# Task requirements
1. From the text on the midpoint theorem, list all the equalities that are followed by the note "(by c.p.c.t.)".
2. State whether each of the following agrees with the text on the midpoint theorem, answering yes or no and quoting the deciding words: (a) the segment joining the mid-points of two sides of a triangle is one third as long as the third side; (b) \(BDFC\) is found to be a parallelogram; (c) the angles \(\angle CEF\) and \(\angle AED\) are described as alternate interior angles.

In this article, let us learn the midpoint theorem-proof, its application with examples
Check the Concept of Midpoint Theorem
The mid-point theorem states that if the mid-points of any two sides of a triangle are joined by a line segment, then this line segment is parallel to the third side of the triangle and is half the length of the third side.
That is, in \(\Delta ABC,\) if \(D\) and \(E\) are mid-points of the sides \(AB\) and \(AC,\) respectively, then \(DE\parallel BC\) and \(DE = \frac{1}{2}BC.\)
Let us consider the \(\Delta ABC.\)
\(E\) and \(D\) are the midpoints of the sides \(AC\) and \(AB.\)
We need to prove that \(DE\parallel BC\) and \(DE = \frac{1}{2}BC.\)
Now consider the below figure.
Construction: Let us join \(E\) and \(D\) and extend the line segment \(DE\) and produce it to \(F\) such that, \(EF = DE.\)
Join \(CF.\)
In \(\Delta ADE\) and \(\Delta CFE,\)
\(EC = AE\) (\(\because E\) is the midpoint of the side\(AC\))
\(\angle CEF = \angle AED\) (These are vertically opposite angles as \(AC\) and \(DF\) intersects at point \(E\) and vertically opposite angles are equal)
\(EF = DE\) (By the construction)
By \(SAS\) congruence criterion,
\(\Delta CFE \cong \Delta ADE\)
We know that the corresponding parts of congruent triangles are equal.
Therefore,
\(\angle CFE = \angle ADE\) (by c.p.c.t.)
\(\angle FCE = \angle DAE\) (by c.p.c.t.)
and \(CF = AD\) (by c.p.c.t.)
\(\angle CFE\) and \(\angle ADE\) are the alternate interior angles as \(DA\parallel CF\) and \(DF\) is the transversal.
Assume \(CF\) and \(AB\) as two lines that are intersected by the transversal \(DF.\)
Similarly, \(\angle FCE\) and \(\angle DAE\) are the alternate interior angles.
Assume \(CF\) and \(AB\) are the two lines that are intersected by the transversal \(AC.\)
Therefore, \(CF\parallel AB.\)
So, \(CF\parallel BD.\)
and \(CF = BD\) (since \(BD = AD,\) it is proved that \(CF = AD\))
Thus, \(BDFC\) forms a parallelogram.
We know that opposite sides of a parallelogram are parallel to each other and equal. By the properties of a parallelogram, we can now write:
\(BC\parallel DF\) and \(BC = DF\)
\(BC\parallel DE\) and \(DE = \frac{1}{2}BC\)
Hence, the midpoint theorem is proved.
The converse of midpoint theorem states that if a straight line is drawn starting from the midpoint of any side of a triangle and parallel to another side, then it intersects the third side at its mid-point.

# Information shown
0.9232], ["Ti", 0.1728, 0.3691, 0.5408], ["O", 0.6316, 0.5595, 0.9636], ["O", 0.2902, 0.3412, 0.6777], ["O", 0.1694, 0.9248, 0.7583], ["Ti", 0.8612, 0.8715, 0.9322], ["O", 0.4046, 0.3559, 0.874], ["O", 0.7516, 0.5089, 0.5227], ["O", 0.5034, 0.2691, 0.9426], ["O", 0.8522, 0.6278, 0.8947], ["O", 0.6751, 0.146, 0.6188], ["Si", 0.3308, 0.7504, 0.6681], ["O", 0.8283, 0.4292, 0.9554], ["O", 0.9366, 0.7482, 0.8118], ["Ti", 0.8268, 0.9803, 0.8251], ["O", 0.7906, 0.893, 0.6127], ["O", 0.4554, 0.736, 0.6423], ["O", 0.4275, 0.9753, 0.7928], ["O", 0.3779, 0.8738, 0.0132]]}, "definitions": "The barrier for holes is the channel's valence edge less the insulator's, and that for electrons is the insulator's conduction edge less the channel's. By our own rule, the glass's valence edge passes over one filled level for every 20 anions, which in oxides usually puts it 0.2 to 0.7 eV under the highest, and with nitrogen can put it further. Its conduction edge passes over up to as many empty levels that are spread over fewer than ten atoms.", "run_times": ["r²SCAN and HSE06 on the channel's crystal in our DFT code (8 atoms): 40 s on 16 vCPUs (AMD EPYC).", "melt, quench and vibrations of the glass with PET-MAD, 6 runs (105 atoms): 2,420 to 3,205 s each on 4 vCPUs (AMD EPYC).", "r²SCAN relaxation of the glass in our DFT code, 6 runs (105 atoms): 201 to 1,240 s each on 16 vCPUs (AMD EPYC, Intel Xeon).", "levels of the glass in our DFT code, once with HSE06 and twice with dielectric-dependent PBE0, 6 runs (105 atoms): 332 to 901 s each on 16 vCPUs (AMD EPYC, Intel Xeon).", "melt and quench of the insulator on the channel with PET-MAD, 10 runs (224 atoms): 943 to 1,345 s each on 16 vCPUs (AMD EPYC).", "r²SCAN relaxation of the stack in our DFT code, 10 runs (224 atoms): 167 to 336 s each on 16 vCPUs (AMD EPYC)."]}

0.7128, 0.9968, 0.1282], ["O", 0.1706, 0.1057, 0.7846], ["Be", 0.1257, 0.0599, 0.4281], ["O", 0.2652, 0.228, 0.2989], ["Al", 0.5683, 0.8072, 0.4284], ["Be", 0.1388, 0.4229, 0.4561], ["Be", 0.157, 0.5892, 0.561], ["O", 0.3482, 0.0387, 0.2947], ["O", 0.7336, 0.9715, 0.7751], ["Be", 0.416, 0.2314, 0.4229], ["Be", 0.8426, 0.2509, 0.4235], ["O", 0.1981, 0.7253, 0.5863], ["Be", 0.5667, 0.4164, 0.3677], ["Be", 0.8891, 0.5856, 0.6444], ["O", 0.4972, 0.6959, 0.2889], ["Be", 0.4023, 0.0775, 0.7583], ["O", 0.904, 0.8437, 0.5378], ["O", 0.1121, 0.0973, 0.6857], ["O", 0.1475, 0.7002, 0.4171], ["O", 0.2144, 0.5353, 0.7036], ["Be", 0.835, 0.7064, 0.7338], ["O", 0.4352, 0.8096, 0.7125], ["O", 0.1138, 0.1112, 0.5541], ["Al", 0.4503, 0.2853, 0.8552], ["O", 0.5702, 0.4109, 0.4382], ["O", 0.2647, 0.6751, 0.8004], ["Be", 0.4134, 0.6505, 0.8225], ["O", 0.3229, 0.545, 0.8689], ["O", 0.965, 0.4675, 0.756], ["Al", 0.7238, 0.821, 0.806], ["O", 0.3296, 0.8657, 0.5036], ["Be", 0.7963, 0.6435, 0.3383], ["O", 0.1101, 0.3028, 0.4984], ["O", 0.4773, 0.4894, 0.3529], ["Be", 0.4025, 0.3561, 0.6758], ["O", 0.3777, 0.3851, 0.5165], ["Al", 0.6572, 0.2539, 0.7838], ["O", 0.3547, 0.1075, 0.5519], ["Be", 0.9999, 0.9189, 0.4907], ["O", 0.1579, 0.4708, 0.5974], ["Be", 0.9869, 0.3741, 0.6241], ["Be", 0.5553, 0.161, 0.3917], ["Be", 0.5545, 0.6155, 0.636], ["O", 0.5333, 0.1336, 0.6366], ["O", 0.9146, 0.959, 0.6337], ["O", 0.2487, 0.4423, 0.2434], ["O", 0.9786, 0.0382, 0.4585], ["Be", 0.7681, 0.7199, 0.5597], ["Be", 0.3555, 0.6827, 0.3032], ["O", 0.8331, 0.6126, 0.8853], ["O", 0.2672, 0.2041, 0.4406], ["O", 0.727, 0.4822, 0.3446], ["Be", 0.9256, 0.7609, 0.8622], ["O", 0.5653, 0.0566, 0.3527], ["Be", 0.0007, 0.1187, 0.6581], ["Be", 0.2149, 0.3279, 0.2817], ["Al", 0.2489, 0.8208, 0.8258], ["Be", 0.3872, 0.4513, 0.8694], ["O", 0.9795, 0.843, 0.7327], ["Be", 0.8871, 0.5194, 0.8629], ["Be", 0.7517, 0.8729, 0.6371], ["O", 0.6796, 0.334, 0.7162], ["O", 0.8221, 0.5803, 0.7059], ["Al", 0.0744, 0.4229, 0.3501], ["O", 0.7808, 0.0685, 0.2932], ["Be", 0.3417, 0.8339, 0.5621], ["O", 0.0027, 0.4791, 0.8585], ["Al", 0.0405, 0.9141, 0.6652], ["Be", 0.4135, 0.5288, 0.4008], ["Be", 0.3353, 0.6714, 0.7386], ["O", 0.0682, 0.8992, 0.278], ["O", 0.2893, 0.2833, 0.8674], ["O", 0.3929, 0.7643, 0.4194], ["Al", 0.2959, 0.2317, 0.5569], ["O", 0.2088, 0.9474, 0.6386], ["O", 0.3769, 0.889, 0.8742], ["Be", 0.5579, 0.1859, 0.6936], ["O", 0.2719, 0.4436, 0.4277], 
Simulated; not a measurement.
{"material": "amorphous Si₀.₈Zr₀.₂O₂ on Si", "family": "amorphous insulators on silicon, germanium and other cubic channels", "design": {"channel": "Si", "host": "Si", "guest": "Zr", "share": 0.2, "nitrogen": 0}, "what": "one cell of amorphous Si₀.₈Zr₀.₂O₂", "formula": "Zr7O70Si28", "method": "Quenched from the melt with the learned potential PET-MAD, which also gave the vibrations, and relaxed with its cell in r²SCAN (our DFT code). The gap with vibrations is from one snapshot, so its difference from the gap at rest is noisy. A gap is at Γ. It passes over one filled level for every 20 anions, and up to as many empty ones that are spread over fewer than ten atoms. The optical permittivity is from r²SCAN in VASP.", "check_against_measurements": {"summary": "This method failed its check, against internal photoemission from one group on 12 channels and photoemission from seven groups on silicon. Between channels, a change in the insulator's conduction edge over the channel's valence edge was 0.68 eV off (root mean square), where 0.5 was allowed and predicting no change gives 0.70. A change of insulator was 0.69 eV off for electrons, against 0.64, and 0.87 for holes, against 0.92. Without silica, both were about twice as far off as predicting no change. Against internal photoemission, the conduction edges of insulators other than silica lay 0.5 eV too low on silicon, on average, and 0.5 eV too high on germanium. Barriers for holes were 0.7 eV too high on average, and Al₂O₃'s and HfO₂'s on silicon 0.9 to 2.3 eV too high. Nine of the alloy channels weren't compared, SiGe among them. The channel's gap, which the barrier for electrons subtracts, is unchecked, as are the density, the permittivity and the bonds.", "properties": {}}, "caveats": ["By our own rule, a cell is partly crystallised if its cations' strongest Bragg peak is over half a perfect crystal's. Glassy ones have 0.15 to 0.4 of it, and some lie between.", "The hybrid's gaps of these glasses can miss those of real films by about 2 eV either way. Silica's is 9.9 eV against a measured 8.9 (Afanas'ev and Stesmans, 2000)."], "quench_ps": 13.8, "partly_crystallised": false, "density_g_cm3": 2.665, "optical_permittivity_zz": 2.448, "gap_ev": {"r2scan": 5.248, "hse06": 6.391, "dielectric_dependent_pbe0": 8.959, "dielectric_dependent_pbe0_with_vibrations": 9.114}, "cations": {"Si": {"anions_around": 4.0, "median_bond_angstrom": 1.619}, "Zr": {"anions_around": 5.0, "median_bond_angstrom": 2.015}}, "largest_force_left_ev_angstrom": 0.02, "structure_from_learned_potential": {"lattice_angstrom": [[11.638, 0.0, 0.0], [0.0, 11.638, 0.0], [0.0, 0.0, 11.638]], "sites_fractional": [["O", 0.008, 0.4287, 0.5279], ["Si", 0.3045, 0.5891, 0.4054], ["Si", 0.1226, 0.9158, 0.9383], ["O", 0.5963, 0.0899, 0.2907], ["Si", 0.2885, 0.0784, 0.8307], ["Si", 0.0034, 0.6101, 0.218], ["O", 0.9303, 0.914, 0.2399], ["O", 0.969, 0.8287, 0.6328], ["O", 0.8919, 0.691, 0.2361], ["O", 0.7013, 0.1775, 0.4637], ["O", 0.5695, 0.4095, 0.2637], ["O", 0.6124, 0.5064, 0.5598], ["O", 0.8589, 0.1804, 0.2861], ["Zr", 0.8179, 0.1649, 0.7627], ["O", 0.1085, 0.323, 0.3499], ["Zr", 0.0317, 0.116, 0.3741], ["Si", 0.7954, 0.7553, 0.9377], ["Si", 0.2541, 0.6719, 0.176], ["Si", 0.6277, 0.7694, 0.3626], ["Si", 0.1857, 0.1799, 0.6132], ["O", 0.6556, 0.1267, 0.7855], ["O", 0.2747, 0.7169, 0.4442], ["O", 0.5239, 0.5881, 0.8325], ["O", 0.3223, 0.7917, 0.1857], ["O", 0.6007, 0.977, 0.4991], ["Si", 0.5453, 0.6567, 0.9537], ["Si", 0.3036, 0.7088, 0.942], ["O", 0.1989, 0.0289, 0.9243], ["O", 0.5832, 0.8779, 0.7017], ["Zr", 0.6475, 0.4857, 0.3912], ["O", 0.3999, 0.4903, 0.6746], ["O", 0.2692, 0.6223, 0.0472], ["O", 0.4696, 0.1416, 0.4775], ["O", 0.9202, 0.1982, 0.89], ["O", 0.1175, 0.6881, 0.2002], ["Si", 0.9163, 0.9362, 0.1022], ["O", 0.3297, 0.9219, 0.3645], ["Si", 0.5906, 0.0948, 0.4278], ["Si", 0.5393, 0.8727, 0.5714], ["O", 0.7598, 0.4593, 0.0696], ["O", 0.8773, 0.0149, 0.7186], ["O", 0.1223, 0.3007, 0.9554], ["O", 0.6554, 0.6383, 0.3258], ["Si", 0.8336, 0.1891, 0.1419], ["Si", 0.9662, 0.3125, 0.5902], ["O", 0.4371, 0.7478, 0.9645], ["O", 0.4184, 0.9989, 0.1691], ["O", 0.4779, 0.27, 0.0684], ["O", 0.0452, 0.9314, 0.0523], ["Si", 0.3968, 0.536, 0.8056], ["O", 0.9767, 0.7755, 0.418], ["O", 0.0217, 0.5313, 0.3301], ["O", 0.2173, 0.0889, 0.7109], ["O", 0.5462, 0.5576, 0.0506], ["O", 0.8277, 0.8146, 0.8155], ["Si", 0.4773, 0.4813, 0.5623], ["O", 0.1637, 0.8815, 0.5237], ["Si", 0.8041, 0.2455, 0.4017], ["Si", 0.8846, 0.8046, 0.3164], ["O", 0.3247, 0.2564, 0.3541], ["O", 0.43, 0.5612, 0.4565], ["O", 0.9303, 0.4189, 0.9249], ["Si", 0.2923, 0.8505, 0.4782], ["O", 0.248, 0.3244, 0.1572], ["O", 0.1497, 0.1359, 0.2526], ["O", 0.2978, 0.2568, 0.5838], ["O", 0.8542, 0.3062, 0.6682], ["O", 0.9768, 0.5307, 0.1091], ["O", 0.037, 0.8973, 0.8323], ["O", 0.937, 0.2705, 0.0969], ["Si", 0.0247, 0.8675, 0.5121], ["Zr", 0.6001, 0.4008, 0.1022], ["Si", 0.0879, 0.447, 0.4148], ["O", 0.5936, 0.0164, 0.9992], ["O", 0.3338, 0.1974, 0.8808], ["O", 0.783, 0.379, 0.3851], ["O", 0.1486, 0.1244, 0.4927], ["O", 0.9718, 0.985, 0.4607], ["O", 0.3058, 0.5797, 0.267], ["O", 0.4743, 0.3563, 0.5], ["O", 0.2105, 0.8094, 0.943], ["O", 0.7531, 0.833, 0.3511], ["O", 0.8551, 0.0604, 0.0936], ["Si", 0.213, 0.2596, 0.2712], ["Si", 0.387, 0.2512, 0.477], ["Si", 0.9266, 0.8891, 0.75], ["Zr", 0.5653, 0.9909, 0.8327], ["O", 0.3611, 0.4388, 0.8963], ["O", 0.7026, 0.2292, 0.1201], ["O", 0.3971, 0.8705, 0.5685], ["O", 0.0749, 0.2554, 0.655], ["O", 0.4002, 0.9996, 0.8123], ["O", 0.5851, 0.764, 0.496], ["Si", 0.8755, 0.5101, 0.0147], ["Si", 0.9855, 0.2963, 0.9653], ["O", 0.9246, 0.2276, 0.479], ["O", 0.8552, 0.6316, 0.9489], ["Si", 0.4023, 0.8879, 0.2486], ["O", 0.6572, 0.7403, 0.9452], ["Zr", 0.292, 0.3169, 0.9897], ["Zr", 0.5421, 0.1131, 0.126], ["O", 0.2108, 0.4984, 0.4545], ["O", 0.5268, 0.8288, 0.2848], ["O", 0.3025, 0.6393, 0.8209], ["O", 0.8364, 0.8423, 0.0391]]}, "structure_after_r2scan": {"lattice_angstrom": [[11.228, -0.01, 0.054], [-0.01, 11.933, 0.181], [0.054, 0.181, 11.838]], "sites_fractional": [["O", 0.0046, 0.4268, 0.5301], ["Si", 0.3115, 0.5921, 0.4075], ["Si", 0.1202, 0.9061, 0.9253], ["O", 0.5942, 0.088, 0.2847], ["Si", 0.2977, 0.0767, 0.8415], ["Si", 0.998, 0.6083, 0.2235], ["O", 0.9324, 0.8987, 0.2287], ["O", 0.9447, 0.8448, 0.6223], ["O", 0.8813, 0.685, 0.2397], ["O", 0.6995, 0.1771, 0.4537], ["O", 0.5707, 0.4126, 0.2655], ["O", 0.6258, 0.5107, 0.5607], ["O", 0.867, 0.183, 0.2855], ["Zr", 0.8121, 0.1696, 0.7642], ["O", 0.1113, 0.3323, 0.3548], ["Zr", 0.0466, 0.1246, 0.3815], ["Si", 0.7971, 0.7543, 0.9414], ["Si", 0.2533, 0.675, 0.1776], ["Si", 0.6193, 0.7684, 0.3643], ["Si", 0.1902, 0.1866, 0.6198], ["O", 0.6465, 0.1255, 0.7858], ["O", 0.2916, 0.7145, 0.4538], ["O", 0.5243, 0.5808, 0.8322], ["O", 0.3161, 0.7961, 0.1767], ["O", 0.5984, 0.9808, 0.4918], ["Si", 0.5424, 0.6451, 0.9511], ["Si", 0.295, 0.6959, 0.9413], ["O", 0.2009, 0.0156, 0.9227], ["O", 0.5885, 0.8836, 0.6949], ["Zr", 0.6476, 0.4872, 0.3914], ["O", 0.4014, 0.4932, 0.6734], ["O", 0.2627, 0.6201, 0.0544], ["O", 0.4638, 0.1473, 0.4665], ["O", 0.9079, 0.2141, 0.8907], ["O", 0.1135, 0.6885, 0.2086], ["Si", 0.9083, 0.9315, 0.0979], ["O", 0.3149, 0.9156, 0.3589], ["Si", 0.5876, 0.0955, 0.419], ["Si", 0.5396, 0.8785, 0.5683], ["O", 0.7627, 0.4611, 0.0672], ["O", 0.8723, 0.0209, 0.73], ["O", 0.1285, 0.2884, 0.9505], ["O", 0.6468, 0.6403, 0.3316], ["Si", 0.8388, 0.1849, 0.1442], ["Si", 0.9607, 0.3106, 0.5876], ["O", 0.4326, 0.7355, 0.9575], ["O", 0.4134, 0.9983, 0.168], ["O", 0.4769, 0.2694, 0.077], ["O", 0.0329, 0.9211, 0.032], ["Si", 0.3948, 0.5271, 0.8051], ["O", 0.9672, 0.7756, 0.4173], ["O", 0.0119, 0.5314, 0.3361], ["O", 0.2314, 0.1116, 0.725], ["O", 0.5388, 0.5478, 0.0484], ["O", 0.8281, 0.8186, 0.8213], ["Si", 0.4878, 0.4795, 0.5673], ["O", 0.1565, 0.8694, 0.5245], ["Si", 0.8067, 0.2466, 0.3958], ["Si", 0.8794, 0.7993, 0.3107], ["O", 0.3379, 0.2932, 0.3547], ["O", 0.4385, 0.5477, 0.4537], ["O", 0.9455, 0.4267, 0.933], ["Si", 0.29, 0.8473, 0.4775], ["O", 0.2462, 0.3421, 0.156], ["O", 0.172, 0.1537, 0.2656], ["O", 0.2976, 0.2689, 0.578], ["O", 0.8415, 0.3042, 0.6608], ["O", 0.9809, 0.5303, 0.1178], ["O", 0.0467, 0.8955, 0.8105], ["O", 0.9439, 0.2656, 0.0955], ["Si", 0.014, 0.8689, 0.5039], ["Zr", 0.601, 0.3979, 0.1076], ["Si", 0.0857, 0.451, 0.4182], ["O", 0.5966, 0.0167, 0.9972], ["O", 0.3509, 0.1772, 0.9111], ["O", 0.7857, 0.3775, 0.3806], ["O", 0.154, 0.1204, 0.5089], ["O", 0.9766, 0.9855, 0.4405], ["O", 0.314, 0.5918, 0.2714], ["O", 0.4939, 0.3545, 0.5129], ["O", 0.2019, 0.7962, 0.9352], ["O", 0.7457, 0.8336, 0.3448], ["O", 0.8562, 0.0583, 0.0997], ["Si", 0.2225, 0.2813, 0.2747], ["Si", 0.3949, 0.2636, 0.4763], ["Si", 0.9219, 0.8943, 0.7455], ["Zr", 0.5742, 0.9813, 0.8336], ["O", 0.3648, 0.4219, 0.8876], ["O", 0.7045, 0.2275, 0.1214], ["O", 0.3928, 0.8799, 0.5659], ["O", 0.0698, 0.254, 0.6563], ["O", 0.4054, 0.9935, 0.812], ["O", 0.5801, 0.7695, 0.497], ["Si", 0.8845, 0.5141, 0.0182], ["Si", 0.9872, 0.2986, 0.9652], ["O", 0.9268, 0.2281, 0.4785], ["O", 0.8688, 0.638, 0.9565], ["Si", 0.3929, 0.8874, 0.2454], ["O", 0.6564, 0.7279, 0.9426], ["Zr", 0.2997, 0.3088, 0.9953], ["Zr", 0.5412, 0.1093, 0.1214], ["O", 0.2093, 0.5069, 0.4552], ["O", 0.5168, 0.8262, 0.2861], ["O", 0.2926, 0.6214, 0.8284], ["O", 0.8181, 0.8443, 0.04]]}, "run_times": ["r²SCAN and HSE06 on the channel's crystal in our DFT code (8 atoms): 26 s on 16 vCPUs (Intel Xeon).", "melt, quench and vibrations of the glass with PET-MAD, 6 runs (105 atoms): 2,096 to 2,919 s each on 4 vCPUs (AMD EPYC).", "r²SCAN relaxation of the glass in our DFT code, 6 runs (105 atoms): 147 to 298 s each on 16 vCPUs (AMD EPYC, Intel Xeon).", "levels of the glass in our DFT code, once with HSE06 and twice with dielectric-dependent PBE0, 6 runs (105 atoms): 172 to 448 s each on 16 vCPUs (AMD EPYC, Intel Xeon).", "melt and quench of the insulator on the channel with PET-MAD, 10 runs (224 atoms): 577 to 1,143 s each on 16 vCPUs (AMD EPYC, Intel Xeon).", "r²SCAN relaxation of the stack in our DFT code, 10 runs (224 atoms): 92 to 252 s each on 16 vCPUs (AMD EPYC, Intel Xeon)."]}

# Results for each task
1.
- \(\angle CFE = \angle ADE\)
- \(\angle FCE = \angle DAE\)
- \(CF = AD\)

2.
(a) No: "is half the length of the third side".
(b) Yes: "\(BDFC\) forms a parallelogram".
(c) No: "These are vertically opposite angles".